Monday, July 25, 2011

Franchisor Not Required to Consider “Eleventh Hour” Dealership Purchaser

This posting was written by Pete Reap, Editor of CCH Business Franchise Guide.

A motor vehicle franchisor did not violate the Massachusetts motor vehicle dealer law or breach its agreement with a dealer by failing to consider the application of a prospective purchaser of the dealership made only one week before the termination date of the parties’ agreement, the U.S. Court of Appeals in Boston has decided.

Both by statute and the parties’ agreement, the franchisor had the right to a longer period to make due diligence enquiries about the buyer than the remaining period of the franchise. Thus, a federal district court's ruling (CCH Business Franchise Guide ¶14,360), granting summary judgment to the franchisor on the dealer’s breach of contract and statutory claims, was affirmed.

The dealer law gave the franchisor at least 30 days and up to 60 days to decide whether to approve the prospective purchaser’s application to purchase the dealership. The parties’ franchise agreement allowed the manufacturer 45 days, the court noted.

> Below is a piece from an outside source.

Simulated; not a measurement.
{"formula": "Mn5Al", "space_group": "Cmmm", "property": "relaxed structure and formation energy", "method": {"name": "r²SCAN", "program": "dft", "known_error": "On magnetic metals in our tests, it missed measured formation enthalpies by 0.08 eV per atom and volumes by 2% on average. Its competing phases and elements may have used one too. Put on one zero, their energies agreed within 0.13 meV per atom in nine of ten, but about one magnetic run in fifty ended in another state."}, "notes": ["DFT took every step of the relaxation. No distortion of lower symmetry was looked for, except any that an order of spins or orbitals brings, so the crystal may be unstable against one.", "The hull is built from a list of measured and predicted phases of these elements, in the same method. Most of those were relaxed by a learned potential and then loosely by DFT, which in a few left the potential's cell as it was.", "In our tests the cohesive energies of 22 transition metals missed by 0.4 eV per atom on average, and a compound carries its elements' errors in proportion.", "The states at the Fermi level are averaged over about 0.1 eV.", "A label such as Mn1 counts that element's sites, in the structure's order.", "The formation energy is relative to antiferromagnetic δ-Mn (lower in r²SCAN than its usual form) and fcc Al.", "Our list of phases has no other structure of this formula, so none was compared.", "r²SCAN can give a metal moments that are too large, or that the real one lacks, and can choose the wrong order.", "r²SCAN's large moments on Mn made several metals' volumes over 5% too large in our tests."], "caution": "Some of these results are doubtful; see the notes after them.", "structure": {"cell": {"a": 4.358, "b": 9.27, "c": 4.367}, "sites": [["Mn", "2a", 0, 0, 0], ["Mn", "4i", 0, 0.3326, 0], ["Mn", "4j", 0, 0.1732, 0.5], ["Al", "2c", 0.5, 0, 0.5]], "relaxed_in": "r²SCAN", "before_relaxation": {"source": "a guess, made by putting other elements into a known structure and scaling its cell", "space_group": "Cmmm", "cell": {"a": 3.604, "b": 10.781, "c": 3.599}, "sites": [["Mn", "2a", 0, 0, 0], ["Mn", "4i", 0, 0.3311, 0], ["Mn", "4j", 0, 0.1673, 0.5], ["Al", "2c", 0.5, 0, 0.5]]}}, "values": {"formation_energy_eV_per_atom": -0.107, "energy_above_hull_meV_per_atom": 17, "cohesive_energy_eV_per_atom": 3.4, "band_gap_eV": 0.0, "states_at_fermi_level_per_eV_per_atom": 0.59, "unenhanced_sommerfeld_coefficient_mJ_per_K2_per_mol_of_atoms": 1.4, "density_g_per_cm3": 5.68, "volume_Å3_per_atom": 14.7, "magnetic_order": "antiferromagnetic", "kind_of_order_is_decided_in_this_method": true, "net_moment_μB_per_formula_unit": 0.0, "dimensions_of_bonding": 3, "is_polar": false, "nearest_neighbours_Å": {"Mn–Mn": 2.6, "Mn–Al": 2.68}, "neighbours": {"Mn1": "10 Mn (4 at 2.68, 4 at 2.71 and 2 at 3.08 Å) and 4 Al at 3.08 Å", "Mn2": "12 Mn (6 at 2.64 to 2.68 and 6 at 3.08 to 3.10 Å) and 2 Al at 2.68 Å", "Mn3": "10 Mn (6 at 2.60 to 2.71 and 4 at 3.08 Å) and 3 Al (2 at 2.71 and 1 at 3.03 Å)", "Al": "14 Mn at 2.68 to 3.08 Å"}, "lowest_mixture_of_other_formulas": [{"formula": "Mn3Al", "space_group": "I4/mmm", "share_of_atoms": 0.667, "formation_energy_eV_per_atom": -0.186, "structure_is_from": "our own calculations"}, {"formula": "Mn", "share_of_atoms": 0.333}], "energy_above_that_mixture_meV_per_atom": 17}, "notes_on_the_results": {"notes": ["The crystal's relaxation moved far from the starting structure.", "Started from a learned potential's guess instead, DFT relaxes the crystal into another form, which isn't clearly lower."]}, "run_times": {"relaxation_and_ground_state": ["The learned potential PET-OMat, first guess at the structure, which DFT may not use (6 atoms): 7 s on 4 vCPUs (AMD EPYC).", "r²SCAN single point, 3 runs (6 atoms, spin-polarised): from 30 s (540 k-points, light settings) to 56 s (120 k-points) on 4 vCPUs (AMD EPYC), summing to 2.1 min.", "r²SCAN relaxation, 17 runs (spin-polarised): from 10 s (12 atoms, 216 k-points, 4 steps) to 32 s (12 atoms, 486 k-points, 9 steps) on 16 vCPUs (AMD EPYC), summing to 5.5 min.", "r²SCAN relaxation (6 atoms, 216 k-points, spin-polarised, 6 steps): 10 s on 4 vCPUs (AMD EPYC).", "r²SCAN single point, 53 runs (spin-polarised): from 7 s (6 atoms, 160 k-points) to 33 s (12 atoms, 240 k-points, light settings) on 4 vCPUs, summing to 12 min.", "r²SCAN single point, 41 runs (12 atoms, spin-polarised): from 6 s (270 k-points, light settings) to 19 s (540 k-points) on 16 vCPUs (AMD EPYC), summing to 6.5 min.", "r²SCAN single point with band energies (12 atoms, 486 k-points, bands at 246 k-points, spin-polarised): 22 s on 16 vCPUs (AMD EPYC).", "Together these used 4.2 vCPU-hours."]}}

The court rejected the dealer’s contention that the franchisor must exercise due diligence and come to a decision on the prospective purchase (or be bound by a default approval under the dealer law) beyond the remaining effective period of the parties’ agreement.

One week prior to the scheduled termination date of the dealer’s franchise, the dealer sent a purchase-sale agreement to the franchisor for its approval. The dealer requested that the franchisor send the prospective purchaser an application form in accordance with the franchise terms, but the franchisor declined, and the dealer filed suit.

The parties then executed a "stand-still" agreement, requiring the franchisor to continue to do business with the dealer during litigation, but expressly saving the franchisor’s rights and claims.

On appeal, the dealer argued that the district court erred in concluding that the dealer’s diminished franchise right negated the franchisor's obligation to consider a franchise application from the buyer. However, a reasonable reading of the agreement was that the franchisor must consider a dealer’s proposed successor only when the remaining duration of the franchise agreement included sufficient time for the period of enquiry by the franchisor that the statute and the agreement allowed, the court held.

The decision in South Shore Imported Cars, Inc. v. Volkswagen of America, Inc. appears at CCH Business Franchise Guide ¶14,635.